Viewing User Markers

The RGP file captured for a frame of the above application contains many user markers. The user markers can be seen in the “Event timing” and “Pipeline state” views when you choose the “Group by User Marker” option as shown below.

_images/RGP_UserMarkers_1.png

“Draw Particles” User marker with the draw calls enclosed in the User Marker

User markers can also be seen in the wavefront occupancy view when you color by User Events. Coloring by user events is also possible in the event timing view. As seen below, the draw calls enclosed by the User marker change color to purple. The events not enclosed by User Markers are shown in gray. The coloration is only affected by the Push/PopMarker combination; the SetMarker has no effect on the user event color since these markers simply mark a particular moment in time.

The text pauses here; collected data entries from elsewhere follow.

Relaxed structures from a DFT study of the reaction O-H* + Sn(tBu)(NMe2)3 → O-Sn(tBu)(NMe2)2* + HNMe2 (first ligand exchange) on α-cristobalite SiO2(101) with 4.9 single silanols per nm²

They can include metastable forms and reference structures, such as a clean host or a free molecule. Learned potentials proposed many of the starting structures, and made any amorphous part.

A slab (C10H43N3O64Si32Sn), relaxed in r2SCAN+rVV10 with the first 40 atoms held:
153
Lattice="12.8567 0 0 -2.0524 12.6918 0 0 0 27.5" pbc="T T F"
H 7.08 2.814 6
H 3.353 5.987 6
H -0.375 9.16 6
H 8.755 12.333 6
H 1.73 0.184 6.474
H 10.859 3.357 6.474
H 7.132 6.53 6.474
H 3.405 9.703 6.474
O 5.86 1.102 7.332
O 2.133 4.275 7.332
O 11.262 7.448 7.332
O 7.535 10.621 7.332
Si 6.589 2.542 7.355
Si 2.862 5.715 7.355
Si -0.866 8.888 7.355
Si 8.264 12.061 7.355
Si 2.254 0.295 7.843
O 9.267 0.518 7.773
Si 11.383 3.467 7.843
O 5.539 3.691 7.773
Si 7.656 6.64 7.843
O 1.812 6.864 7.773
Si 3.929 9.813 7.843
O 10.941 10.037 7.773
O 0 2.816 7.898
O 9.129 5.989 7.898
O 5.402 9.162 7.898
O 1.675 12.335 7.898
Si 5.232 0.017 8.345
O 2.383 1.84 8.29
Si 1.505 3.19 8.345
O 11.512 5.013 8.29
Si 10.634 6.363 8.345
O 7.785 8.186 8.29
Si 6.907 9.536 8.345
O 4.058 11.358 8.29
O 7.806 2.577 8.414
O 4.078 5.75 8.414
O 0.351 8.923 8.414
O 9.481 12.096 8.414
Si 9.106 1.721 8.848
Si 10.774 11.238 8.849
O 10.407 2.678 8.863
Si 5.375 4.89 8.858
O 6.68 5.845 8.865
Si 1.65 8.071 8.866
O 2.961 9.013 8.861
O -0.776 12.188 8.865
O 5.289 0.613 9.837
O 1.552 3.83 9.823
O 10.658 6.996 9.828
O 6.935 10.161 9.829
O 8.92 1.157 10.348
O 10.505 10.671 10.336
O 5.173 4.326 10.363
O 1.454 7.581 10.399
O 0.051 2.153 11.176
O 9.138 5.358 11.219
O 1.751 11.626 11.238
Si 4.591 0.34 11.267
Si 0.869 3.552 11.251
Si 9.97 6.748 11.258
O 5.467 8.499 11.251
Si 6.247 9.922 11.261
O 3.58 1.579 11.521
O -0.14 4.769 11.579
O 8.975 7.972 11.6
O 5.243 11.14 11.581
Si 9.371 1.387 11.884
Si 5.597 4.507 11.916
Si 11.026 10.87 11.855
Si 1.871 7.79 11.957
O -0.377 10.225 12.011
O 10.84 0.785 12.159
O 7.088 3.944 12.177
O 3.35 7.191 12.211
O -1.712 12.437 12.243
Si 12.397 1.138 12.339
O 9.479 2.957 12.259
O 5.671 6.073 12.322
O 5.732 0.377 12.422
O 2.002 3.508 12.403
Si 8.636 4.326 12.371
O 11.119 6.712 12.398
Si 4.912 7.494 12.404
O 7.396 9.935 12.403
O 1.928 9.312 12.479
Si 1.109 10.74 12.47
Si 3.329 2.622 12.728
Si -0.395 5.87 12.735
Si 8.728 9.089 12.744
Si 5.033 12.251 12.749
O 8.311 0.614 12.818
O 4.566 3.67 12.844
O 9.979 10.107 12.842
O 0.841 6.902 12.853
O -0.195 1.872 13.78
O 8.891 5.033 13.826
O 1.133 11.566 13.816
O 5.194 8.2 13.857
H 3.144 0.793 14.005
H 0.72 1.811 14.095
O 3.021 1.771 14.08
H 9.803 4.973 14.142
O -0.708 5.095 14.141
H 6.117 8.172 14.15
H -0.448 4.164 14.173
H 8.698 7.427 14.24
O 8.41 8.345 14.166
H 5.102 10.546 14.157
O 4.92 11.492 14.183
H -0.159 8.249 14.763
H 11.133 9.058 14.848
H -1.553 12.113 14.816
H 11.247 7.317 15.113
H 1.489 11.033 15.118
H 3.404 9.656 15.158
C -1.111 8.277 15.296
H 1.953 8.688 15.39
H 10.285 10.937 15.661
C 10.764 11.914 15.751
H 9.971 12.664 15.845
C 2.594 9.438 15.853
H 3.52 11.901 16
N 1.821 10.668 16.112
H 1.906 1.007 16.282
C 2.673 11.742 16.668
H 2.092 12.661 16.733
C -0.939 8.449 16.798
H 3.016 9.036 16.775
H 0.906 7.27 16.903
N -1.23 11.965 16.925
C 1.353 0.61 17.146
H 9.902 9.251 17.109
H -0.576 6.373 17.203
Sn -0.021 10.382 17.239
H 10.059 7.508 17.326
H 0.524 1.3 17.35
C -0.075 7.332 17.379
C 10.559 8.47 17.497
H 3.025 11.478 17.665
H 2.018 0.62 18.012
H 0.07 7.44 18.457
H 10.652 8.603 18.578
H 2.361 9.493 18.918
N 0.668 10.728 19.118
C 1.692 9.881 19.69
H -1.056 11.799 19.653
C -0.261 11.216 20.119
H 1.284 9.017 20.24
H 2.308 10.451 20.399
H -0.729 10.404 20.699
H 0.261 11.866 20.835

A slab (C10H43N3O64Si32Sn), relaxed in r2SCAN+rVV10 with the first 40 atoms held:
153
Lattice="12.8567 0 0 -2.0524 12.6918 0 0 0 27.5" pbc="T T F"
H 7.08 2.814 6
H 3.353 5.987 6
H -0.375 9.16 6
H 8.755 12.333 6
H 1.73 0.184 6.474
H 10.859 3.357 6.474
H 7.132 6.53 6.474
H 3.405 9.703 6.474
O 5.86 1.102 7.332
O 2.133 4.275 7.332

Relaxed structures: Pm-3m HfRu(100) on P-421m BaS3(001)

9 cells of HfRu(100) on 2 of BaS3(001), with [001] along [110]; the film is strained by +0.6% and +0.6% in the plane and −0.1% along its normal. The learned potential PET-MAD placed the film on the substrate, for up to three pairs of terminations. DFT then relaxed up to 6 Å on each side of the interface, with the rest of the substrate held and the rest of the film rigid, and the same atoms of each slab alone.

The interface (20 Ba, 36 Hf, 36 Ru and 60 S atoms), relaxed in r2SCAN+rVV10:
152
Lattice="6.8689 6.8689 0 -6.8689 6.8689 0 0 0 48" pbc="T T F"
S -1.218 2.229 7.212
S 1.2 4.654 7.225
S -1.218 9.098 7.212
S 1.2 11.523 7.225
S -0.012 3.437 8.389
S -0.012 10.306 8.389
Ba -0.005 0.014 9.079
Ba -3.438 3.442 9.077
Ba 3.431 3.442 9.077
Ba -0.005 6.883 9.079
S -3.431 6.87 9.949
S 3.437 6.87 9.949
S -2.194 5.627 11.047
S 4.675 5.627 11.047
S -4.672 8.108 11.051
S 2.197 8.108 11.051
S -1.246 2.189 11.313
S 1.236 4.675 11.31
S -1.246 9.058 11.313
S 1.236 11.544 11.31
S -0.002 3.432 12.428
S -0.002 10.301 12.428
Ba 0 0 13.288
Ba -3.434 3.434 13.288
Ba 3.434 3.434 13.288
Ba 0 6.869 13.288
S -3.434 6.869 14.152
S 3.434 6.869 14.152
S -2.204 5.638 15.275
S 4.665 5.638 15.275
S -4.665 8.1 15.275
S 2.204 8.1 15.275
S -1.231 2.204 15.466
S 1.231 4.665 15.466
S -1.231 9.072 15.466
S 1.231 11.534 15.466
S 0 3.434 16.589
S 0 10.303 16.589
Ba 0 0 17.452
Ba -3.434 3.434 17.452
Ba 3.434 3.434 17.452
Ba 0 6.869 17.452
S -3.434 6.869 18.316
S 3.434 6.869 18.316
S -2.204 5.638 19.439
S 4.665 5.638 19.439
S -4.665 8.1 19.439
S 2.204 8.1 19.439
S -1.231 2.204 19.63
S 1.231 4.665 19.63
S -1.231 9.072 19.63
S 1.231 11.534 19.63
S 0 3.434 20.752
S 0 10.303 20.752
Ba 0 0 21.616
Ba -3.434 3.434 21.616
Ba 3.434 3.434 21.616
Ba 0 6.869 21.616
S 3.445 6.842 22.514
S -3.434 6.879 22.462
S -2.214 5.625 23.576
S -4.632 8.103 23.645
S 2.188 8.067 23.624
S -1.231 2.18 23.699
S 4.668 5.631 23.672
S 1.259 4.678 23.841
S -1.25 9.08 23.784
S 1.224 11.528 23.759
S -0.026 3.394 24.866
S 0.008 10.307 24.94
Ba -0.155 6.868 25.706
Ba 3.421 10.265 25.707
Ba -6.723 6.885 25.801
Ba -3.387 10.247 25.793
S 4.628 7.901 27.419
S -1.982 5.277 27.566
S 1.478 2.037 27.885
S -1.231 8.997 27.885
S 1.307 11.475 27.884
S 1.361 6.603 28.55
Hf -0.924 2.083 29.41
Hf 1.163 9.115 29.44
Hf -1.077 6.677 29.532
Hf 3.73 6.804 29.537
Hf 1.313 4.2 29.586
Hf -3.343 4.434 29.572
Hf -5.564 6.733 29.616
Hf -3.273 8.975 29.619
Hf -0.896 11.2 29.555
Ru -0.961 4.381 31.138
Ru 3.611 4.394 31.118
Ru -3.286 6.687 31.149
Ru 1.312 6.676 31.125
Ru 5.922 6.69 31.124
Ru 3.591 8.992 31.104
Ru 1.322 2.094 31.237
Ru -0.964 8.987 31.216
Ru 1.291 11.258 31.221
Hf -0.987 2.11 32.773
Hf -3.26 4.381 32.798
Hf 1.314 4.395 32.792
Hf -5.56 6.679 32.834
Hf -0.97 6.671 32.785
Hf 3.606 6.691 32.76
Hf -3.257 8.977 32.834
Hf 1.322 8.965 32.771
Hf -0.979 11.266 32.808
Ru 1.317 6.682 34.338
Ru 1.307 2.108 34.383
Ru -0.975 4.392 34.363
Ru 3.6 4.402 34.358
Ru -3.261 6.679 34.369
Ru 5.883 6.688 34.36
Ru -0.972 8.966 34.375
Ru 3.602 8.967 34.354
Ru 1.314 11.255 34.38
Hf -0.976 2.103 36.009
Hf -3.266 4.393 36.009
Hf 1.313 4.393 36.009
Hf -5.556 6.683 36.009
Hf -0.976 6.683 36.009
Hf 3.603 6.683 36.009
Hf -3.266 8.972 36.009
Hf 1.313 8.972 36.009
Hf -0.976 11.262 36.009
Ru 1.314 2.099 37.543
Ru -0.975 4.389 37.543
Ru 3.604 4.389 37.543
Ru -3.265 6.678 37.543
Ru 1.314 6.678 37.543
Ru 5.894 6.678 37.543
Ru -0.975 8.968 37.543
Ru 3.604 8.968 37.543
Ru 1.314 11.257 37.543
Hf -0.975 2.098 39.257
Hf -3.265 4.387 39.257
Hf 1.314 4.387 39.257
Hf -5.555 6.677 39.257
Hf -0.975 6.677 39.257
Hf 3.604 6.677 39.257
Hf -3.265 8.966 39.257
Hf 1.314 8.966 39.257
Hf -0.975 11.256 39.257
Ru 1.313 2.096 40.545
Ru -0.977 4.385 40.545
Ru 3.603 4.385 40.545
Ru -3.266 6.675 40.545
Ru 1.313 6.675 40.545
Ru 5.892 6.675 40.545
Ru -0.977 8.965 40.545
Ru 3.603 8.965 40.545
Ru 1.313 11.254 40.545

The strained slab of Pm-3m HfRu(100) alone (36 Hf and 36 Ru atoms), relaxed in r2SCAN+rVV10:
72
Lattice="6.8689 6.8689 0 -6.8689 6.8689 0 0 0 25.6" pbc="T T F"
Hf -1.104 1.77 7.44
Hf -3.403 4.074 7.44
Hf 1.178 4.058 7.445
Hf -5.689 6.346 7.424
Hf -1.119 6.351 7.442
Hf 3.472 6.351 7.444
Hf -3.413 8.633 7.436
Hf 1.178 8.644 7.445
Hf -1.109 10.939 7.445
Ru 1.178 1.777 8.899
Ru -1.113 4.065 8.905
Ru 3.467 4.065 8.909
Ru -3.4 6.353 8.905
Ru 1.178 6.355 8.908
Ru 5.754 6.353 8.906
Ru -1.111 8.642 8.906
Ru 3.468 8.643 8.908
Ru 1.177 10.935 8.898
Hf -1.114 1.774 10.61
Hf -3.401 4.063 10.61
Hf 1.178 4.067 10.61
Hf -5.692 6.353 10.61
Hf -1.11 6.355 10.61
Hf 3.467 6.354 10.609
Hf -3.4 8.644 10.611
Hf 1.178 8.642 10.608
Hf -1.113 10.933 10.61
Ru 1.178 1.773 12.157
Ru -1.112 4.064 12.16
Ru 3.467 4.064 12.161
Ru -3.402 6.354 12.16
Ru 1.178 6.354 12.161
Ru 5.758 6.354 12.16
Ru -1.112 8.644 12.16
Ru 3.468 8.644 12.161
Ru 1.178 10.934 12.158
Hf -1.112 1.775 13.81
Hf -3.401 4.065 13.81
Hf 1.178 4.065 13.81
Hf -5.691 6.354 13.81
Hf -1.112 6.354 13.81
Hf 3.467 6.354 13.81
Hf -3.401 8.644 13.81
Hf 1.178 8.644 13.81
Hf -1.112 10.934 13.81
Ru 1.179 1.771 15.344
Ru -1.111 4.06 15.344
Ru 3.469 4.06 15.344
Ru -3.4 6.35 15.344
Ru 1.179 6.35 15.344
Ru 5.758 6.35 15.344
Ru -1.111 8.64 15.344
Ru 3.469 8.64 15.344
Ru 1.179 10.929 15.344
Hf -1.111 1.769 17.058
Hf -3.401 4.059 17.058
Hf 1.179 4.059 17.058
Hf -5.69 6.349 17.058
Hf -1.111 6.349 17.058
Hf 3.468 6.349 17.058
Hf -3.401 8.638 17.058
Hf 1.179 8.638 17.058
Hf -1.111 10.928 17.058
Ru 1.177 1.768 18.347
Ru -1.112 4.057 18.347
Ru 3.467 4.057 18.347
Ru -3.402 6.347 18.347
Ru 1.177 6.347 18.347
Ru 5.757 6.347 18.347
Ru -1.112 8.636 18.347
Ru 3.467 8.636 18.347
Ru 1.177 10.926 18.347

The full user even hierarchy is also visible on the third line of the side pane when clicking on individual events. If the event does not contain a user event hierarchy, nothing will be shown.

_images/RGP_UserMarkers_2.png

Events enclosed by user markers are colored in the wavefront occupancy view. They are also visible in the side panel.

RenderDoc & Radeon GPU Profiler interop BETA

Prior to version 1.2, users were expected to generate profiles by pairing Radeon Developer Panel with their native application. This new feature empowers RenderDoc to also generate profiles, plus allowing users to correlate between events across both tools. This feature is only supported for DirectX12 and Vulkan.

Intended usage

We encourage users to use both Radeon Developer Panel and RenderDoc to obtain profiling data. The former will produce the best data for performance analysis, and the latter can be used to pinpoint which elements of a frame consume the most GPU time. Consider this interop feature as a supplement instead of a replacement for profile generation.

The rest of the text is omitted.